- Exercise instructions
List the titles of all individual songs from Adrian Younge's latest album that are named in the text about Brooklyn musicians and that album, leaving out the title of the album itself.

- Selected text
Some of the many musicians celebrating Brooklyn will include pianists Danny Mixon, Sharp Radway and Lafayette Harris Jr.; percussionists Chief Baba Neil Clarke, Willie Martinez and Eric Frazier; vocalist Steve Cromity; Ahmed Abdullah and Monique Ngozi Nri; bassist Lonnie Plaxico; Dwayne Cook Brodnax; and Rome Neal.

YouTube video

Viewers can watch for free on YouTube and FaceBook. For more information email: romekyn@earthlink.net.

Black Lives Matter but this past weekend another young Black man Daunte Wright was killed as the trial of George Floyd’s police murderer progresses. This is an ongoing serial of United States domestic terrorism upon Black people routinely killed by white policemen who wear their deliberate act and lack of remorse as a badge of white supremacy.

While stuck in the Black struggle, the revolution for social justice to be equal, to be free has been raging on since our ancestors walked through The Door of No Return on the island of Goree, Dakar Senegal. As we forge ahead we can stand up, raise our fists, shout out, cry, dance and learn from the multi-instrumentalist, composer and producer Adrian Younge’s latest album “The American Negro (Jazz Is Dead).”

This album with its 26 cuts is the most prolific recording of the century. It is required listening for all Black folks and those committed to REAL justice. The lyrics will pierce your brain like an injection of truth serum. The song introductions are mini Black history lessons related to the now. Younge speaks with the depth of Dr. Ben, Malcolm X, Kwame Turre, or Dr. Greg Carr. Like Gil Scott-Heron and his Midnight Band, Amiri Baraka’s Blue Ark Word Music Band and The Last Poets, Younge teaches with a band that swings with vocals that vibrate so deep in your soul you wanna holler.

“The March of America” is a funk tune in the sphere of Issac Hayes and “American Negro” swings in the rhythm of Donald Byrd and the Black Byrds. “Rotten Tomatoes” has a rhythmic flow accented by strings of the Linear Labs Orchestra. Younge says he has 25-30 rotating musicians that play in the orchestra.

NO!—this is no everyday album, this is Black music at its best. It’s the damn truth swinging with Black love and the hatred committed to destroying all it is through illusion and death. “I view the world through the stained glass of history that questions whether I am even human,” is one of Younge’s lyrics from the composition “Double Consciousness.”

He dedicates the song “George Stinney, Jr.” to the young man, who at the age of 14 became the youngest person in U.S. history to be convicted and executed by the electric chair (1944). The song may bring tears to your eyes and the lyric that hits you is “I’m going to heaven where Black boys can fly.” The lyrics bring back thoughts of 14-year-old Emmitt Till and 12-year-old Tamir Rice. This ain’t no everyday album. This is Younge playing multi-instruments on every tune that include acoustic piano, electric basses, guitar, alto saxophone, bass clarinet, vibraphone, drums and percussion. The chorus features Loren Oden, Sam Harmonix, Chester Gregory and Jazmin Hicks.

“Black music is the soul of our ancestors speaking to us,” explained Younge. “This music has a serious message but you can dance to it. We don’t want people to have a dead soul. We have to be aware, speak on it, enjoy life and have fun.”

- Dataset content
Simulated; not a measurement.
{"formula": "TiSb3(PO4)6", "space_group": "R3", "property": "effective masses", "method": {"name": "r²SCAN+U without spin–orbit coupling or phonons, as the bare bands' conductivity masses, averaged over each edge's carriers at 300 K", "program": "The DFT code and BoltzTraP2 26.3.1", "known_error": "We have no test on magnets or on bands as narrow as its electrons' and holes', whose masses depend strongly on the functional and the U, and whose real carriers often hop as small polarons."}, "notes": ["A carrier's mass is the harmonic mean over directions.", "The distance to the next band is the least at one k-point, among the states within 0.1 eV of the edge.", "The masses are averaged over magnetic domains.", "The moments are held in their order, which a real crystal may have lost at 300 K. Another order, even of nearly the same energy, can halve or double a heavy mass.", "These masses can depend strongly on the U, and with the same U two codes differed by a quarter in one of our tests. Real carriers in such a crystal may hop as small polarons, which are left out.", "The remaining notes are on the crystal's structure and ground state.", "r²SCAN+U can choose the wrong magnetic order, or give one to a crystal that really has none."], "caution": "Some of these results are doubtful; see the notes after them.", "structure": {"cell": {"a": 8.339, "c": 22.814}, "sites": [["Ti", "3a", 0, 0, -0.0005], ["Sb", "3a", 0, 0, 0.2038], ["Sb", "3a", 0, 0, 0.5068], ["Sb", "3a", 0, 0, 0.7146], ["P", "9b", 0.0007, 0.7108, 0.6053], ["P", "9b", 0.0073, 0.2917, 0.1067], ["O", "9b", 0.0193, 0.8258, 0.9489], ["O", "9b", 0.0161, 0.2001, 0.0503], ["O", "9b", 0.0731, 0.8562, 0.2526], ["O", "9b", 0.0838, 0.8622, 0.5567], ["O", "9b", 0.1531, 0.7054, 0.3282], ["O", "9b", 0.1598, 0.4484, 0.4363], ["O", "9b", 0.1887, 0.4448, 0.8229], ["O", "9b", 0.2067, 0.4445, 0.1238]], "relaxed_in": "r²SCAN+U (U = 1.4 eV on Ti)", "starting_structure": "a calculated one from the Alexandria database"}, "values": {"electron_mass_mₑ": 4.0, "electron_masses_by_direction_mₑ": {"in the ab plane": 3.3, "along c": 6.7}, "electron_density_of_states_mass_mₑ": 2.8, "effective_density_of_conduction_states_at_300_K_per_cm3": 1.2e+20, "distance_to_the_next_conduction_band_of_its_spin_eV": 0.16, "hole_mass_mₑ": 7.0, "hole_masses_by_direction_mₑ": {"in the ab plane": 5.6, "along c": 13}, "hole_density_of_states_mass_mₑ": 5.6, "effective_density_of_valence_states_at_300_K_per_cm3": 3.3e+20, "distance_to_the_next_valence_band_of_its_spin_eV": 2.87}, "ground_state": {"method": "r²SCAN+U", "program": "dft", "energy_above_hull_meV_per_atom": 20, "magnetic_order": "antiferromagnetic", "kind_of_order_is_decided_in_this_method": false}, "notes_on_the_results": {"notes": ["The gap of these bands, 0.47 eV, is well under HSE06's, 1.24, so their edges may be other states than the real ones, or have other shapes.", "The magnetic cell is twice as large as the crystal's primitive cell. That folds the bands, so the next band can be the same one, brought from another wavevector.", "The remaining notes are on the crystal's structure and ground state.", "Started from a learned potential's guess instead, DFT relaxes the crystal into another form, with space group R3 and 13.22 Å³ per atom, which is 4 meV per atom lower.", "Where a spin is spread over several atoms, as here, the gap in r²SCAN+U was mostly from a tenth to nearly all of HSE06's in our tests."]}, "run_times": {"this_property": ["r²SCAN+U single point with band energies, 5 runs (68 atoms, 54 k-points, spin-polarised): from 4.0 min (bands at 31 k-points) to 16 min (bands at 320 k-points) on 16 vCPUs (AMD EPYC), summing to 51 min.", "BoltzTraP2, band interpolation and Boltzmann transport (68 atoms, 16 bands, 310 irreducible k-points): 4 s on 4 vCPUs (Intel Xeon).", "Together these used 14 vCPU-hours."]}}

- Solution for this exercise
- "The March of America"
- "American Negro"
- "Rotten Tomatoes"
- "Double Consciousness"
- "George Stinney, Jr."